Top of Text excerpt

The Mall Street Journal
Dear Walter,
Your comments bring to mind the "Weekend Journal" section of the Friday
Wall Street Journal , otherwise known as Consumer
Reports
for Richie Rich. The section--which debuted just after the boom really started
to boom--is a weekly tutorial on how to blow surplus cash. This summer's
editions have included primers on how to purchase the splashiest inground
pools, the smokiest mega-grills, and the preppiest Adirondack chairs. The
stories exemplify the macho, leave-the-Joneses-in-the-dust attitude on which
you so charmingly riff.
But needless to say, only the prosperous are bored with prosperity. What
dissatisfied me about today's otherwise excellent Journal piece was the
way it toggled between haves, have-somes, and have-nots, without acknowledging
that riskiness is attractive to each group for very different reasons. Risks
such as adventure travel may be entertaining for the rich; but for the rest of
us, risks (such as day trading) are mostly a way to try and become rich. Just
because both activities involve some sort of danger doesn't make them a unified
trend. That's something I find consistently annoying about newspaper and
newsweekly writing--the way perfectly interesting yet discrete phenomena have
to be conflated into Something Larger or a movement that is Sweeping the
Nation.
Do you really think Americans are as bored by George W. Bush as we seem to
be by Al Gore? Bush is such a flirt, all mystery and anecdote. His personality
is appealingly provocative--the Mini-Me bit is great, as are a couple of
moments in his profile in Talk (apparently he once grabbed a rival by
the collar, drew him close, and yelled, "If you want to fuck me you'll have to
kiss me first!").
And Bush has roped what seems like every political journalist in America
into a guessing game about his actual beliefs. Someone should keep a tally of
the hunches ... how about us? From now on, I say we place each Bush profile we
read into one of three categories: Conservative, Moderate, and Empty
Vessel.

Bottom of Text excerpt

## What to produce
According to the Mall Street Journal text, into which three categories does the writer propose placing each Bush profile?

Top of Dataset records

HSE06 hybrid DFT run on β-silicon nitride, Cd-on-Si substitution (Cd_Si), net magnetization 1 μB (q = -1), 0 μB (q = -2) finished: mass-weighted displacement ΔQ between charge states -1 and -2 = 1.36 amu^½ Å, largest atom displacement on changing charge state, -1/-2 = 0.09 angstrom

Bottom of Dataset records
Top of Dataset records

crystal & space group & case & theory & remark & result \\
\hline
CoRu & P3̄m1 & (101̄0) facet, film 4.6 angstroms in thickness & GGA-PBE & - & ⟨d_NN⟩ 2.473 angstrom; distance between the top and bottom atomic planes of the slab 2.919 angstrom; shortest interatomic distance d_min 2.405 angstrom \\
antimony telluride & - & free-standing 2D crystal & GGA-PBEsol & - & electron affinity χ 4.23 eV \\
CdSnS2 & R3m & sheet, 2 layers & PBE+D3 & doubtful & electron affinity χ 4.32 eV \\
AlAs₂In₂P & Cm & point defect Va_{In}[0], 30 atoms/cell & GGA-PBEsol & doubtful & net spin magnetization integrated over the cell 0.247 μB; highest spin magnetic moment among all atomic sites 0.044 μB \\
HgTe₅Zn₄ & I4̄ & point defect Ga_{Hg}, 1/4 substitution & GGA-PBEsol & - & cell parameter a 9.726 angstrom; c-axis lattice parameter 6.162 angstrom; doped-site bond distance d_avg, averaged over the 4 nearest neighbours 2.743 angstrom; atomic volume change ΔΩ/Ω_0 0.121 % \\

Bottom of Dataset records
Top of Dataset records

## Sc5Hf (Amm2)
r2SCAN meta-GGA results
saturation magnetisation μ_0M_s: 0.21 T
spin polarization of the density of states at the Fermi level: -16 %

Bottom of Dataset records

## Reply to the exercise
Conservative, Moderate, and Empty Vessel.